Linked Data for Libraries (LD4L): Expanding the Linked Data Ecosystem
2016-08-25T18:25:31Z (GMT) by
The Linked Data for Libraries (LD4L) team, consisting of librarians, ontologists, metadata experts, and developers from Cornell, Harvard, and Stanford libraries with support from the Andrew W. Mellon Foundation, has recently completed its first two years of work on adapting and developing LOD standards for describing and sharing information about scholarly information resources. In this presentation, we will describe how to access and use the LOD created by the project, representing some 29 million scholarly information resources cataloged by the three partner institutions. We will also describe the demonstration Blacklight search operating over the combined dataset.

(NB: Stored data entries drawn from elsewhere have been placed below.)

- L12 VRh₃, uniaxially strained by -1.5% along [111]: MACE-MPA-0 (machine-learned potential) lowest optical-branch frequency at the BZ center (negative for an imaginary mode) 125.5 cm^-1
- LaIn₂Al₂ in I4/mmm: vdW-DF3-opt2 DOS near E_F (about ±0.2 eV) 0.511 states/eV per atom
- SrGe₃Si in I4mm: LAK formation enthalpy 0.01 eV atom⁻¹
- La2BiO2 in I4/mmm, -0.8% biaxial strain in the (001) plane: SevenNet-l3i5 (machine-learned potential) (remark: without LO-TO splitting) ω_max(Γ) 415 cm^-1
- Cu2CdSiSeTe3 in Cm, -2% uniaxial strain along [100]: r2SCAN+SOC strain energy E_s 2.211 meV per atom, longitudinal stress in uniaxial tension (+) or compression (−) -1.336 GPa
- Pb4CdTe5 in I4/m: HSE06 calculated E_gap 0.45 eV
- rock-salt SrO in Fm-3m, +3.6% shear strain between [001] and [110]: r2SCAN (remark: without LO-TO splitting) ω_max(Γ) 218 cm^-1 [experimental value: unstrained SrO (Fm-3m): highest zone-centre phonon = 224 cm⁻¹]
- TaMoW2 in Fm-3m: mBEEF volume per atom 15.8 Å³/atom
- Cd₂PbZnSe₄ in I4̄2m: PBEsol elastic stiffness coefficient c33 50.23 GPa, elastic stiffness coefficient c44 9.93 GPa, largest normal-mode wavenumber at the simulation cell's Brillouin-zone center 202.3 cm^-1, Poisson's ratio (Hill) 0.427, polycrystalline longitudinal sound velocity 3.154 km s⁻¹, transverse elastic wave velocity in the polycrystal 1.127 km s⁻¹
- Ta₂Rh₂In in I4/mmm: HSE06 DOS near E_F (about ±0.2 eV) 0.419 states/eV per atom
- LaAg₅ in F4̄3m: vdW-DF-cx volume per atom 19.8 Å³/atom
- Y₃InN in Pm3̄m: PBEsol (remark: without LO-TO splitting) ω_max(Γ) 418 cm^-1
- In₄Sn in C2/m, +1.5% (001) biaxial strain: rev-vdW-DF2 volume per atom 27.5 Å³/atom
- WPtAu in I4mm: HSEsol DOS near E_F (about ±0.2 eV) 0.400 states/eV per atom, mean Fermi velocity ⟨v_F⟩ 6.871 10⁵ m/s
- cubic BAs in F-43m: AFQMC bulk modulus 144 GPa [experimental value: bulk modulus = 148 GPa (zinc blende)]
- Hf₂ZrTi₃N₆ in C2/m, uniaxially strained by -0.8% along [100]: PET-MAD-S 1.6 (machine-learned potential) (remark: without LO-TO splitting) ω_max(Γ) 555 cm^-1
- Ag₂Ga₂GeO₆ in C2/m, at p = 3 GPa: HSE06 calculated minimum direct band gap 2.571 eV
- BaHgAsH in P4/nmm: PBEsol elastic stiffness coefficient c33 37.99 GPa, elastic stiffness coefficient c44 20.79 GPa, Poisson's ratio (Hill) 0.305, polycrystalline longitudinal sound velocity 2.874 km s⁻¹, transverse elastic wave velocity in the polycrystal 1.524 km s⁻¹, Debye temperature (elastic) 182.0 K
- B2PN in Amm2: LDA volume per atom 11.9 Å³/atom
- VRhCo₄ in F4̄3m: PBEsol (remark: doubtful) bulk modulus 228 GPa
- NbSe₂I₂ in C2/m: rVV10 (remark: without LO-TO splitting) ω_max(Γ) 313 cm^-1
- PtAl₆Si₂ in P6̄2m: MACE-MPA-0 (machine-learned potential) bulk modulus 99 GPa
- moncheite (PtTe₂), -2.4% (0001) biaxial strain: r2SCAN (remark: doubtful) volume per atom 26.9 Å³/atom [experimental value: unstrained PtTe2 (P-3m1): volume = 24.43 Å³/atom (diffraction)]
- Cs₆OSe₂ in P3̄m1: PBEsol static relative permittivity 16.6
We ran PBEsol on HSE06 geometries on Mn on the Ga site in InGaZnO4 in P2/m, No. 10 (Ga and Zn ordered in rows, charge +2, spin 1, about Cs symmetry, nucleus: Mn with 5 O at 1.67 to 2.09 Å, part of the defect and with the most spin) (remark: transition-metal guests' couplings missed their lab check; the orbital term is left out, and may be large) and found that its isotropic part of the manganese-55 hyperfine interaction is -103 MHz and its dipolar part T of the ⁵⁵Mn hyperfine interaction (A∥ = a_iso + 2T) is 49.4 MHz. We ran r2SCAN on V_O defect in amorphous Ga-Zn oxide, Ga/Zn = 5/1 (remark: a learned potential made the glass; probably too shallow; leaves out levels buried in the valence band) and found that its std. dev. over sites of the occupied defect KS level, charge 0 is 0.29 eV. We ran r2SCAN+rVV10 on the reaction N2(g) → N2* (addition to dangling bonds; one N atom bonds to each site) at an atom of a step's edge and the lower terrace's nearest (bare C and bare Si) on otherwise hydrogen-terminated 4H-SiC(0001) surface with steps one bilayer high (periodic surface cell, 2.62 nm²) (remark: not checked against measurements; one of the step's bonds has already formed) and found that its E_ads of the unreacted molecule (negative = bound) is -0.54 eV. We ran RPBE on r2SCAN geometries on Co impurity in Nb in Im-3m, No. 229 (remark: the same calculation in r2SCAN missed its lab check on differences between solutes) and found that its equilibrium activation enthalpy of vacancy-assisted diffusion, with its most stable site as the zero of energy is 3.71 eV.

We will then describe the follow-on work currently underway in two closely related efforts. LD4L Labs is a partnership of Cornell, Harvard, Iowa, and Stanford focused on creating tools to support original cataloging of scholarly information resources using linked data, as well as tools to support using linked data to organize, annotate, visualize, browse, and discover these resources. The LD4P (Linked Data for metadata Production) project is a partnership of Stanford, Columbia, Cornell, Princeton, Harvard, and the Library of Congress to do original and copy cataloging of a wide range of collections and materials, including unique collections of Hip-Hop LPs, performed music, cartographic materials, audiovisual and sound recordings, two and three-dimensional art objects, and the personal library of a famous author and scholar.
Finally, we will draw on the use cases and examples embodied in this work to discuss some of the opportunities to engage directly with VIVO profiles, the VIVO community, and the broader researcher profiling ecosystem. Several of the efforts within LD4L Labs and LD4P will be looking at using VIVO profiles as local authorities during the process of cataloging scholarly resources. There are also potential opportunities for VIVO instances to take advantage of some of the ontology refinements that LD4L uses in describing scholarly works. We will explore some of the implications that these developments might have for how VIVO is used and evolves at academic institutions.